Your goal =
Using the text on President Jefferson's inaction and his party, decide whether each statement agrees with it. Reply yes or no to each and quote the exact words that settle the matter. (a) The inaction was accidental. (b) John Taylor of Caroline believed that reforms ought to have been made. (c) John Randolph said that he had been in the majority on the reduction of the army below its then standard.

Text section =
----
Whatever was the true cause of the inaction, it was certainly intentional. President Jefferson wished to overthrow the Federalists and annihilate the last opposition before attempting radical reforms. Confident that States-rights were safe in his hands, he saw no occasion to alarm the people with legislation directed against past rather than future dangers. His party acquiesced, but not without misgivings. John Taylor of Caroline, most consistent of the States-rights school, thought that reforms should have been made. John Randolph, eight years afterward, expressed his opinion with characteristic frankness:—

"You know very well," he said,8 addressing Speaker Varnum, "that there were many of us, and I was one, who thought that at the commencement of Mr. Jefferson's administration it would be proper for us to pass a sort of declaratory Act on the subject of the Sedition Law; . . . but on this subject, as well as the reduction of the army below its then standard, as on some others, I had the honor, or dishonor as some might esteem it, to be in the minority. I had thought that we ought to have returned the fines of all those who suffered under the law; . . . but you know that it was said that we came in as reformers; that we should not do too much; that we should go on little by little; that we should fire minute-guns, I think was the expression,—which produced no other effect, that I ever found, than the keeping up a spirit of irritation."

Speaker Macon, Joseph Nicholson, and William B. Giles were probably among those who held the same opinion, and were overruled by the Northern democrats. They never quite forgave Madison, to whose semi-Federalist influence they ascribed all Jefferson's sins. Distrust of Madison was natural, for neither Virginian nor New Englander understood how Madison framed the Constitution and wrote the "Federalist" with the same hand which drafted the Virginia Resolutions of 1798; but Jefferson himself would have been last to admit the correctness of such an explanation. He could point to the sentence of his Inaugural Address which pledged him to "the preservation of the general government in its whole constitutional vigor." If in redeeming the pledge he preserved vigor that his friends deemed unconstitutional, his own habits of mind, not Madison's semi-Federalist tendencies, explained the error.
----
Excerpted records =

Relaxed surfaces of Zr6ON5 (C2/m)

Miller indices refer to the conventional cell with roughly a = 5.7 Å, b = 9.8 Å, c = 5.7 Å, beta = 109.6°. A slab's termination, or an adsorbate's site, needn't be the most stable one. Unless it was free, the lattice is the bulk crystal's, which may come from another functional.

A (131) slab (25 N, 5 O and 30 Zr atoms), relaxed in r2SCAN:
60
Lattice="7.255 0 0 2.8988 8.7106 0 0 0 24.322" pbc="T T F"
N 5.118 0.709 7.444
N 0.749 2.175 7.507
N 3.628 3.645 7.486
N 6.546 5.087 7.491
O 2.187 6.522 7.545
N 5.086 7.975 7.472
Zr 0.064 0.094 7.696
Zr 2.962 1.446 7.725
Zr 5.77 2.882 7.702
Zr 1.435 4.252 7.705
Zr 4.445 5.768 7.693
Zr 7.197 7.323 7.704
N 0.033 0.001 9.846
Zr 5.128 0.697 9.84
Zr 6.557 5.089 9.811
O 2.898 1.457 9.949
Zr 7.93 2.213 9.872
N 5.798 2.908 9.904
Zr 3.662 3.7 9.869
N 1.469 4.344 9.879
N 4.363 5.803 9.885
Zr 2.17 6.521 9.881
N 7.262 7.258 9.886
Zr 5.074 7.907 9.852
Zr 0.021 0.006 12.044
Zr 1.517 4.324 12.148
Zr 7.292 7.341 12.146
N 5.082 0.726 12.161
N 7.973 2.179 12.168
Zr 5.77 2.822 12.176
N 3.645 3.622 12.159
O 6.531 5.081 12.161
Zr 4.29 5.839 12.174
N 9.418 6.541 12.163
N 5.09 7.984 12.154
Zr 2.888 1.447 12.278
N 5.801 2.905 14.436
Zr 3.638 3.642 14.441
N 8.699 4.359 14.437
N 4.338 5.819 14.443
N 7.264 7.255 14.418
O 2.91 8.706 14.373
Zr 5.036 0.755 14.482
N 2.875 1.451 14.476
Zr 7.989 2.256 14.47
Zr 6.506 5.074 14.511
Zr 9.401 6.463 14.453
Zr 5.133 7.95 14.45
Zr 7.202 0.006 16.597
Zr 2.845 1.358 16.626
Zr 5.866 2.84 16.618
Zr 8.617 4.395 16.629
Zr 4.372 5.911 16.617
Zr 7.293 7.28 16.62
O 3.62 3.641 16.777
N 6.516 5.076 16.831
N 2.18 6.518 16.836
N 5.058 7.988 16.815
N 5.046 0.743 16.878
N 7.977 2.188 16.85

A (10-1) slab (25 N, 5 O and 30 Zr atoms), relaxed in r2SCAN:
60
Lattice="6.4853 0 0 0 9.7424 0 0 0 24.3589" pbc="T T F"
N 1.626 1.627 7.488
N 4.857 1.63 7.496
O 1.615 4.871 7.534
N 4.87 4.871 7.502
N 1.626 8.115 7.488
N 4.857 8.112 7.496
Zr 0.006 0 7.72
Zr 3.235 0 7.729
Zr 3.28 3.187 7.732
Zr 6.44 3.189 7.717
Zr 3.28 6.556 7.732
Zr 6.44 6.553 7.717
Zr 4.862 4.871 9.817
N 0.002 0 9.887
O 3.245 0 9.949
Zr 1.594 1.68 9.863
Zr 4.897 1.675 9.876
N 3.25 3.247 9.917
N 6.484 3.272 9.907
Zr 1.63 4.871 9.915
N 3.25 6.495 9.917
N 6.484 6.47 9.907
Zr 1.594 8.062 9.863
Zr 4.897 8.067 9.876
Zr 0.002 0 12.07
N 1.627 1.593 12.179
N 4.87 1.612 12.179
Zr 0.053 3.196 12.181
Zr 3.202 3.196 12.178
N 1.627 4.871 12.179
O 4.87 4.871 12.179
Zr 0.053 6.547 12.181
Zr 3.202 6.547 12.178
N 1.627 8.15 12.179
N 4.87 8.13 12.179
Zr 3.253 0 12.288
O 0.009 0 14.41
N 0.004 3.247 14.442
Zr 1.624 4.871 14.444
N 0.004 6.495 14.442
N 3.253 0 14.472
Zr 1.661 1.68 14.496
Zr 4.843 1.675 14.483
N 3.256 3.272 14.452
Zr 4.878 4.871 14.542
N 3.256 6.47 14.452
Zr 1.661 8.062 14.496
Zr 4.843 8.067 14.483
Zr 0.02 0 16.63
Zr 3.248 0 16.638
Zr 3.3 3.189 16.642
Zr 6.459 3.187 16.627
Zr 3.3 6.553 16.642
Zr 6.459 6.556 16.627
O 1.639 4.871 16.825
N 1.629 1.627 16.871
N 4.882 1.63 16.863
N 4.87 4.871 16.857
N 1.629 8.115 16.871
N 4.882 8.112 16.863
----
Response to this task =
(a) No: "it was certainly intentional".
(b) Yes: "thought that reforms should have been made".
(c) No: "I had the honor, or dishonor as some might esteem it, to be in the minority".